By Tife Owolabi
YENAGAO, Nigeria (Reuters) -More than 100 people were killed overnight in an explosion at an illegal oil refining depot on the border of Nigeria’s Rivers and Imo states, a local government official and an environmental group said on Saturday.
“The fire outbreak occurred at an illegal bunkering site and it affected over 100 people who were burnt beyond recognition,” the state commissioner for petroleum resources, Goodluck Opiah, said.
The bunkering site was in the Ohaji-Egbema Local Government Area of Imo state in the Abaezi forest that straddles the border of the two states.
Unemployment and poverty in the oil-producing Niger Delta have made illegal crude refining an attractive business but with deadly consequences. Crude oil is tapped from a web of pipelines owned by major oil companies and refined into products in makeshift tanks.
The hazardous process has led to many fatal accidents and has polluted a region already blighted by oil spills in farmland, creeks and lagoons.
The Youths and Environmental Advocacy Centre said several vehicles that were in a queue to buy illegal fuel were burnt in the explosion.
The border location is a reaction to a recent crackdown by the Rivers state governor on illegal refining in an effort to reduce worsening air pollution.
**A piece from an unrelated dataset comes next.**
-625134.5764014538, "stress_GPa": [[0.3904, -0.0011, 0.0648], [-0.0011, 0.1408, -0.0151], [0.0648, -0.0151, -2.764]], "total_site_moment_bohr_magnetons": 0.0, "start_made_by": "relaxation in the learned potential PET-OMat", "start_angstrom": {"symbols": ["Pd", "Pd", "Pd", "Pd", "Pd", "Pd", "Pd", "Pd", "Pd", "Pd", "Pd", "Pd", "Pd", "Pd", "Pd", "Pd", "Pd", "Pd", "Pd", "Pd", "Pd", "Pd", "Pd", "Pd", "Pd", "Pd", "Pd", "Pd", "Pd", "Pd", "Pd", "Pd", "Pd", "Pd", "Pd", "Pd", "Pd", "Pd", "Pd", "Pd", "Pd", "Pd", "Pd", "Pd", "Pd", "Pd", "Pd", "Pd", "Pd", "Pd", "Pd", "Pd", "Pd", "Pd", "Pd", "Pd", "Pd", "Pd", "Pd", "Pd", "Pd", "Pd", "Pd", "Pd", "Pd", "Pd", "Pd", "Pd", "Pd", "Pd", "Pd", "Pd", "Pd", "Pd", "Pd", "Pd", "Pd", "Pd", "Pd", "Pd", "Pd", "Pd", "Pd", "Pd", "Pd", "Pd", "Pd", "Pd", "W"], "cell": [[7.8162, 0.0, 0.0], [0.0, 8.738777, 0.0], [-1.921483, 1.092347, 19.982565]], "positions": [[0.009612, 1.047452, 15.375431], [1.7091, 2.908894, 16.690641], [0.012836, 4.784235, 17.38898], [0.013199, 1.951724, 18.40976], [1.933969, 3.832644, 19.221642], [5.83462, 1.193969, 20.03062], [1.938094, 1.852345, 0.927841], [3.889479, 3.680782, 1.83907], [3.900771, 1.014277, 2.76022], [1.939655, 2.719669, 3.376166], [1.94525, 8.766298, 4.574532], [1.961393, 2.657596, 14.161959], [3.914143, 4.440693, 13.373441], [0.006933, 1.730488, 12.580768], [1.934631, 3.521905, 11.645075], [1.966322, 0.882068, 10.852455], [0.002949, 2.639836, 9.956243], [1.953431, 4.410184, 9.062388], [1.960489, 1.779505, 8.275548], [3.912165,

“The Rivers state governor has made a push recently to stamp out illegal refining in Rivers so it has to move to the fringes and neighbouring states. In the last month or two, there were several raids and some security agents involved were tackled,” Ledum Mitee, former president of the Movement for the Survival of the Ogoni People (MOSOP), said.
At least 25 people, including some children, were killed in an explosion and fire at another illegal refinery in Rivers state in October.
In February, local authorities said they had started a crackdown to try put a stop to the refining of stolen crude, but with little apparent success.
Government officials estimate that Nigeria, Africa’s biggest oil producer and exporter, loses an average of 200,000 barrels per day of oil – more than 10% of production – to those tapping or vandalising pipelines.
That has forced oil companies to regularly declare force majeure on oil and gas exports.